So he did, carving out a little slice of NPB history in his very next at-bat, on Saturday in Sendai against the Tohoku Rakuten Golden Eagles, with an RBI single that made him one of only 39 players to reach 2,000 hits in Japan.
Soon he'll share that distinction with Tokyo Yakult Swallows infielder Shinya Miyamoto, who with 1,996 hits is poised to soon become the 40th to 2,000.
It's fitting the pair will, barring injury, join the Meikyukai, or Golden Players club, in the same season. They may have taken differing routes to the achievement, but the decorated veterans began their journey in the same place, with the Yakult Swallows.
Unless there was a crystal ball involved, there's no way the Swallows knew what they had on their hands during the 1994 draft.
But that's the funny thing about drafting players. No matter how much you think you know, the whole thing is essentially just one big crapshoot. Quite a few players pegged for greatness flame out, while other prospects, thought of as little more than warm bodies, end up in the Hall of Fame.
The supposed can't-miss players are generally drafted early, and in 1994 pitcher Tetsuya Kitagawa was the Swallows' first choice. Yakult selected Miyamoto in the second round and grabbed Inaba in the third.
Kitagawa retired in 1999 with four career wins and a 5.18 ERA. Miyamoto, meanwhile, is in his 18th season and has a career average of .283 and eight gold gloves. Inaba has been even better, with a career average of .291 to go along with 249 home runs and 977 RBIs.
Between them, Miyamoto and Inaba have been apart of four Japan Series winning teams — three as teammates with Yakult in 1995, 1997, and 2001 and then Inaba's triumph with the Fighters in 2006. They were also members of Japan's triumphant 2006 World Baseball Classic squad.
Inaba won the WBC a second time in 2009, while Miyamoto is the owner of an Olympic bronze medal, won at the 2004 Games.
Of course, there was no way to know any of that in 1994. Back then no team would even use a first-round selection on them, and Inaba, who has had the more prolific career, had to wait until the third round.

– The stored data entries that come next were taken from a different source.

Relaxed structures: CuCNS

Biaxial strain was applied to CuCNS in the (10-10) plane. Positive strain is tensile. The atoms and the rest of the lattice relaxed, so that the only stress is the imposed one.

CuCNS (P63mc), relaxed in optPBE-vdW (VASP):
{"group": "P6_3mc", "cell": {"a": 3.849, "c": 11.051}, "sites": [["C", "2b", "1/3", "2/3", 0.2799], ["Cu", "2b", "1/3", "2/3", 0.0007], ["N", "2b", "1/3", "2/3", 0.1735], ["S", "2b", "1/3", "2/3", 0.431]]}

CuCNS (P63mc), -1% biaxial strain in the (10-10) plane, relaxed in r2SCAN (our DFT code):
{"group": "Cmc2_1", "cell": {"a": 3.751, "b": 6.644, "c": 10.805}, "sites": [["C", "4a", 0, 0.3361, 0.7198], ["Cu", "4a", 0, 0.3326, 0.0012], ["N", "4a", 0, 0.3348, 0.8275], ["S", "4a", 0, 0.3378, 0.5664]]}

CuCNS (P63mc), -1% biaxial strain in the (10-10) plane, relaxed in PBEsol (our DFT code):
{"group": "Cmc2_1", "cell": {"a": 3.721, "b": 6.592, "c": 10.749}, "sites": [["C", "4a", 0, 0.3362, 0.7197], ["Cu", "4a", 0, 0.3321, 0.0014], ["N", "4a", 0, 0.3346, 0.8286], ["S", "4a", 0, 0.3383, 0.5652]]}

CuCNS (P63mc), -1% biaxial strain in the (10-10) plane, relaxed in optPBE-vdW (VASP):
{"group": "Cmc2_1", "cell": {"a": 3.811, "b": 6.749, "c": 10.939}, "sites": [["C", "4a", 0, 0.3363, 0.7196], ["Cu", "4a", 0, 0.3324, 0.001], ["N", "4a", 0, 0.3348, 0.827], ["S", "4a", 0, 0.3381, 0.5673]]}

CuCNS (P63mc), -0.5% biaxial strain in the (10-10) plane, relaxed in r2SCAN (our DFT code):
{"group": "Cmc2_1", "cell": {"a": 3.77, "b": 6.603, "c": 10.859}, "sites": [["C", "4a", 0, 0.3345, 0.72], ["Cu", "4a", 0, 0.3337, 0.0004], ["N", "4a", 0, 0.3343, 0.8272], ["S", "4a", 0, 0.3349, 0.5672]]}

CuCNS (P63mc), -0.5% biaxial strain in the (10-10) plane, relaxed in PBEsol (our DFT code):
{"group": "Cmc2_1", "cell": {"a": 3.739, "b": 6.55, "c": 10.803}, "sites": [["C", "4a", 0, 0.3348, 0.72], ["Cu", "4a", 0, 0.3326, 0.0006], ["N", "4a", 0, 0.3339, 0.8283], ["S", "4a", 0, 0.3359, 0.566]]}

CuCNS (P63mc), -0.5% biaxial strain in the (10-10) plane, relaxed in optPBE-vdW (VASP):
{"group": "Cmc2_1", "cell": {"a": 3.83, "b": 6.707, "c": 10.994}, "sites": [["C", "4a", 0, 0.3346, 0.7199], ["Cu", "4a", 0, 0.3334, 0.0001], ["N", "4a", 0, 0.3342, 0.8267], ["S", "4a", 0, 0.3352, 0.5682]]}

CuCNS (P63mc), +0.5% biaxial strain in the (10-10) plane, relaxed in r2SCAN (our DFT code):
{"group": "Cmc2_1", "cell": {"a": 3.808, "b": 6.524, "c": 10.968}, "sites": [["C", "4a", 0, 0.332, 0.7205], ["Cu", "4a", 0, 0.3337, 0.9988], ["N", "4a", 0, 0.3327, 0.8267], ["S", "4a", 0, 0.3311, 0.5688]]}

CuCNS (P63mc), +0.5% biaxial strain in the (10-10) plane, relaxed in PBEsol (our DFT code):
{"group": "Cmc2_1", "cell": {"a": 3.777, "b": 6.47, "c": 10.912}, "sites": [["C", "4a", 0, 0.3322, 0.7796], ["Cu", "4a", 0, 0.3329, 0.501], ["N", "4a", 0, 0.3323, 0.6722], ["S", "4a", 0, 0.3319, 0.9324]]}

CuCNS (P63mc), +0.5% biaxial strain in the (10-10) plane, relaxed in optPBE-vdW (VASP):
{"group": "Cmc2_1", "cell": {"a": 3.868, "b": 6.626, "c": 11.105}, "sites": [["C", "4a", 0, 0.3319, 0.7797], ["Cu", "4a", 0, 0.3339, 0.5015], ["N", "4a", 0, 0.3326, 0.6737], ["S", "4a", 0, 0.3309, 0.9302]]}

CuCNS (P63mc), +1% biaxial strain in the (10-10) plane, relaxed in r2SCAN (our DFT code):
{"group": "Cmc2_1", "cell": {"a": 3.827, "b": 6.486, "c": 11.023}, "sites": [["C", "4a", 0, 0.3309, 0.7207], ["Cu", "4a", 0, 0.3331, 0.998], ["N", "4a", 0, 0.3316, 0.8265], ["S", "4a", 0, 0.3298, 0.5697]]}

CuCNS (P63mc), +1% biaxial strain in the (10-10) plane, relaxed in PBEsol (our DFT code):
{"group": "Cmc2_1", "cell": {"a": 3.796, "b": 6.432, "c": 10.966}, "sites": [["C", "4a", 0, 0.3309, 0.7794], ["Cu", "4a", 0, 0.3328, 0.5018], ["N", "4a", 0, 0.3314, 0.6724], ["S", "4a", 0, 0.3301, 0.9316]]}

CuCNS (P63mc), +1% biaxial strain in the (10-10) plane, relaxed in optPBE-vdW (VASP):
{"group": "Cmc2_1", "cell": {"a": 3.888, "b": 6.587, "c": 11.16}, "sites": [["C", "4a", 0, 0.3307, 0.7794], ["Cu", "4a", 0, 0.3335, 0.5024], ["N", "4a", 0, 0.3316, 0.674], ["S", "4a", 0, 0.3294, 0.9293]]}

CuCNS (P63mc), +1% biaxial strain in the (10-10) plane, other dimensions held, relaxed in r2SCAN (our DFT code):
{"group": "Cmc2_1", "cell": {"a": 3.827, "b": 6.563, "c": 11.023}, "sites": [["C", "4a", 0, 0.3324, 0.7207], ["Cu", "4a", 0, 0.3323, 0.9983], ["N", "4a", 0, 0.3321, 0.8265], ["S", "4a", 0, 0.3327, 0.5695]]}

CuCNS (P63mc), +1% biaxial strain in the (10-10) plane, other dimensions held, relaxed in PBEsol (our DFT code):
{"group": "Cmc2_1", "cell": {"a": 3.796, "b": 6.51, "c": 10.966}, "sites": [["C", "4a", 0, 0.3322, 0.7794], ["Cu", "4a", 0, 0.3333, 0.5015], ["N", "4a", 0, 0.3326, 0.6724], ["S", "4a", 0, 0.3317, 0.9318]]}

CuCNS (P63mc), +1% biaxial strain in the (10-10) plane, other dimensions held, relaxed in optPBE-vdW (VASP):
{"group": "Cmc2_1", "cell": {"a": 3.888, "b": 6.667, "c": 11.16}, "sites": [["C", "4a", 0, 0.3323, 0.7795], ["Cu", "4a", 0, 0.3328, 0.5021], ["N", "4a", 0, 0.3323, 0.674], ["S", "4a", 0, 0.3321, 0.9295]]}

Relaxed crystal structures

HgAl2TeSe3 (P1), relaxed in r2SCAN+rVV10:
{"group": "P1", "cell": {"a": 5.915, "b": 5.852, "c": 6.909, "alpha": 63.88, "beta": 65.01, "gamma": 88.65}, "sites": [["Hg", "1a", 0, 0, 0], ["Al", "1a", 0.5193, 0.5167, -0.0156], ["Al", "1a", 0.7371, 0.2565, 0.5043], ["Te", "1a", 0.1471, 0.1099, 0.2845], ["Se", "1a", 0.597, 0.6065, 0.2609], ["Se", "1a", 0.4099, 0.8757, 0.7192], ["Se", "1a", 0.8688, 0.4107, 0.7183]]}

AgAl5Te2Se6 (P2), relaxed in r2SCAN+rVV10:
{"group": "P2", "cell": {"a": 5.764, "b": 10.952, "c": 5.769, "beta": 88.75}, "sites": [["Ag", "1a", 0, 0, 0], ["Al", "1d", 0.5, -0.0039, 0.5], ["Al", "1a", 0, 0.4751, 0], ["Al", "1d", 0.5, 0.4732, 0.5], ["Al", "1c", 0.5, 0.2225, 0], ["Al", "1b", 0, 0.7672, 0.5], ["Te", "2e", 0.7355, 0.6213, 0.7671], ["Se", "2e", 0.2579, 0.1288, 0.2776], ["Se", "2e", 0.7294, 0.8614, 0.26], ["Se", "2e", 0.2464, 0.348, 0.753]]}

AgAl5Te2Se6 (C2), relaxed in r2SCAN+rVV10:
{"group": "C2", "cell": {"a": 8.218, "b": 11.137, "c": 7.989, "beta": 90.91}, "sites": [["Ag", "2a", 0, 0, 0], ["Al", "2b", 0, 0.4847, 0.5], ["Al", "2a", 0, 0.5095, 0], ["Al", "2b", 0, 0.9669, 0.5], ["Al", "4c", 0.2654, 0.2484, 0.7621], ["Te", "4c", 0.7582, 0.1223, 0.519], ["Se", "4c", 0.2639, 0.1307, 0.0074], ["Se", "4c", -0.014, 0.8516, 0.2549], ["Se", "4c", 0.5081, 0.8657, 0.7592]]}

KAlSiTeSe3 (P1), relaxed in r2SCAN+rVV10:
{"group": "P1", "cell": {"a": 6.497, "b": 6.676, "c": 6.164, "alpha": 62.41, "beta": 64.08, "gamma": 77.96}, "sites": [["K", "1a", 0, 0, 0.25], ["Al", "1a", 0.4959, 0.4879, 0.2612], ["Si", "1a", 0.4995, 0.4901, 0.7464], ["Te", "1a", 0.4959, 0.8291, 0.8226], ["Se", "1a", 0.5008, 0.1945, 0.1363], ["Se", "1a", 0.8051, 0.4857, 0.3751], ["Se", "1a", 0.1908, 0.4828, 0.6642]]}

NaAlSiTeSe3 (P1), relaxed in r2SCAN+rVV10:
{"group": "P1", "cell": {"a": 6.28, "b": 6.554, "c": 6.165, "alpha": 61.96, "beta": 61.41, "gamma": 81.51}, "sites": [["Na", "1a", 0.02, 0.02, 0.24], ["Al", "1a", 0.5142, 0.5135, 0.3164], ["Si", "1a", 0.5147, 0.5177, 0.8039], ["Te", "1a", 0.5468, 0.8669, 0.8584], ["Se", "1a", 0.4891, 0.2117, 0.2097], ["Se", "1a", 0.8399, 0.5295, 0.4076], ["Se", "1a", 0.1889, 0.4971, 0.7419]]}

KNaAl2Si2Te2Se6 (P1), relaxed in r2SCAN+rVV10:
{"group": "P1", "cell": {"a": 8.091, "b": 8.176, "c": 6.164, "alpha": 89.03, "beta": 90.99, "gamma": 88.21}, "sites": [["K", "1a", 0, 0, 0.24], ["Na", "1a", 0.5049, 0.5117, 0.7104], ["Al", "1a", 0.4929, 0.9983, 0.7536], ["Al", "1a", 0.9939, 0.4967, 0.2494], ["Si", "1a", 0.4955, 0.998, 0.2405], ["Si", "1a", 0.9964, 0.4967, 0.7387], ["Te", "1a", 0.6593, 0.1771, 0.4869], ["Te", "1a", 0.1804, 0.6563, 0.9821], ["Se", "1a", 0.3512, 0.8428, 0.4843], ["Se", "1a", 0.8359, 0.3572, 0.979], ["Se", "1a", 0.653, 0.8394, 0.0156], ["Se", "1a", 0.1523, 0.3375, 0.5133], ["Se", "1a", 0.3322, 0.1522, 0.0046], ["Se", "1a", 0.8345, 0.6533, 0.5026]]}

NaAlSiTeSe2S (P1), relaxed in r2SCAN+rVV10:
{"group": "P1", "cell": {"a": 6.355, "b": 6.573, "c": 6.056, "alpha": 61.98, "beta": 61.83, "gamma": 84.87}, "sites": [["Na", "1a", 0.02, 0.02, 0.24], ["Al", "1a", 0.4647, 0.5428, 0.2717], ["Si", "1a", 0.4614, 0.55, 0.7671], ["Te", "1a", 0.5112, 0.9064, 0.8026], ["S", "1a", 0.4313, 0.2679, 0.1592], ["Se", "1a", 0.7849, 0.567, 0.3647], ["Se", "1a", 0.1379, 0.5068, 0.7126]]}

NaAlSiTeSe2S (P1), relaxed in r2SCAN+rVV10:
{"group": "P1", "cell": {"a": 6.199, "b": 6.546, "c": 6.09, "alpha": 62.16, "beta": 61.71, "gamma": 83.36}, "sites": [["Na", "1a", 0.02, 0.02, 0.24], ["Al", "1a", 0.5088, 0.5315, 0.3335], ["Si", "1a", 0.5077, 0.5373, 0.8145], ["Te", "1a", 0.554, 0.8873, 0.8654], ["Se", "1a", 0.4779, 0.2305, 0.2258], ["S", "1a", 0.8105, 0.5517, 0.4349], ["Se", "1a", 0.1735, 0.5101, 0.7613]]}

NaAlSiTeSe2S (P1), relaxed in r2SCAN+rVV10:
{"group": "P1", "cell": {"a": 6.181, "b": 6.541, "c": 12.2, "alpha": 62.32, "beta": 61.21, "gamma": 82.08}, "sites": [["Na", "1a", 0.02, 0.02, 0.12], ["Na", "1a", 0.0284, 0.046, 0.6198], ["Al", "1a", 0.5297, 0.5227, 0.1795], ["Al", "1a", 0.5305, 0.5255, 0.6726], ["Si", "1a", 0.5332, 0.5283, 0.4132], ["Si", "1a", 0.5293, 0.5272, 0.9205], ["Te", "1a", 0.5707, 0.8776, 0.4407], ["Te", "1a", 0.5652, 0.8763, 0.9486], ["Se", "1a", 0.495, 0.2219, 0.1266], ["Se", "1a", 0.506, 0.2233, 0.6179], ["Se", "1a", 0.8606, 0.5415, 0.7189], ["Se", "1a", 0.1995, 0.5081, 0.8884], ["S", "1a", 0.8402, 0.5398, 0.2246], ["S", "1a", 0.2225, 0.5044, 0.3856]]}

Na2Al2Si2Te2Se5S (P1), relaxed in r2SCAN+rVV10:
{"group": "P1", "cell": {"a": 6.225, "b": 6.544, "c": 12.262, "alpha": 62.2, "beta": 61.42, "gamma": 81.65}, "sites": [["Na", "1a", 0.02, 0.02, 0.12], ["Na", "1a", 0.0168, 0.0335, 0.6132], ["Al", "1a", 0.5224, 0.5092, 0.167], ["Al", "1a", 0.5199, 0.5108, 0.6639], ["Si", "1a", 0.5239, 0.5106, 0.4065], ["Si", "1a", 0.5223, 0.5156, 0.9084], ["Te", "1a", 0.5521, 0.8612, 0.4342], ["Te", "1a", 0.5557, 0.8631, 0.9376], ["Se", "1a", 0.4935, 0.209, 0.1124], ["Se", "1a", 0.4949, 0.2067, 0.6111], ["Se", "1a", 0.8495, 0.5291, 0.7083], ["Se", "1a", 0.1936, 0.4965, 0.877], ["Se", "1a", 0.8559, 0.5225, 0.2095], ["S", "1a", 0.2216, 0.4884, 0.3734]]}

Na2Al2Si2Te2Se5S (P-1), relaxed in r2SCAN+rVV10:
{"group": "P-1", "cell": {"a": 7.603, "b": 7.415, "c": 14.195, "alpha": 82.47, "beta": 99.46, "gamma": 92.27}, "sites": [["Na", "2i", 0.8716, 0.2273, 0.3677], ["Na", "2i", 0.2245, 0.8475, 0.1241], ["Al", "2i", 0.0649, 0.7928, 0.3362], ["Al", "2i", 0.7904, 0.0622, 0.1511], ["Si", "2i", 0.5916, 0.7834, 0.3459], ["Si", "2i", 0.7811, 0.5739, 0.143], ["Te", "2i", 0.5349, 0.5251, 0.2449], ["Te", "2i", 0.3642, 0.7409, 0.4551], ["Se", "2i", 0.5509, 0.0465, 0.2442], ["Se", "2i", 0.0463, 0.5409, 0.2438], ["Se", "2i", 0.8576, 0.778, 0.4472], ["Se", "2i", 0.7675, 0.8394, 0.0405], ["Se", "2i", 0.7373, 0.347, 0.0476], ["S", "2i", 0.0592, 0.0591, 0.2425]]}

Na2Al2Si2Te2Se5S (P1), relaxed in r2SCAN+rVV10:
{"group": "P1", "cell": {"a": 6.3, "b": 6.549, "c": 12.307, "alpha": 61.56, "beta": 60.79, "gamma": 82.01}, "sites": [["Na", "1a", 0.02, 0.02, 0.12], ["Na", "1a", -0.0424, 0.0587, 0.6079], ["Al", "1a", 0.482, 0.5374, 0.1495], ["Al", "1a", 0.4734, 0.542, 0.66], ["Si", "1a", 0.4754, 0.5422, 0.3898], ["Si", "1a", 0.4781, 0.5377, 0.9048], ["Te", "1a", 0.5091, 0.8846, 0.4235], ["Te", "1a", 0.4288, 0.1978, 0.618], ["Se", "1a", 0.4546, 0.2251, 0.1056], ["Se", "1a", 0.5111, 0.8519, 0.9334], ["Se", "1a", 0.8033, 0.5582, 0.7013], ["Se", "1a", 0.1492, 0.513, 0.8787], ["Se", "1a", 0.8092, 0.5598, 0.1908], ["S", "1a", 0.178, 0.5251, 0.3543]]}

Looking back, the only first-rounder to make a major impact over the years was Kenji Johjima, selected by the Fukuoka Daiei Hawks, though Saburo Omura chosen by the Chiba Lotte Marines, has had a productive career.
An incredible work ethic propelled Miyamoto and Inaba to new heights, and reaching 2,000 hits will help put their careers into perspective.
It's one thing to hang on for as long as they have, but to continue to be viable long enough to reach these heights is something few players do.
Inaba deserved the cheers that came his way on Saturday and Miyamoto will have paid his dues for his spot in the sun when his time comes.
They began their careers together 18 years ago and now, likely no more than a week or two apart, they'll each take a big step toward cementing a positive legacy in the game.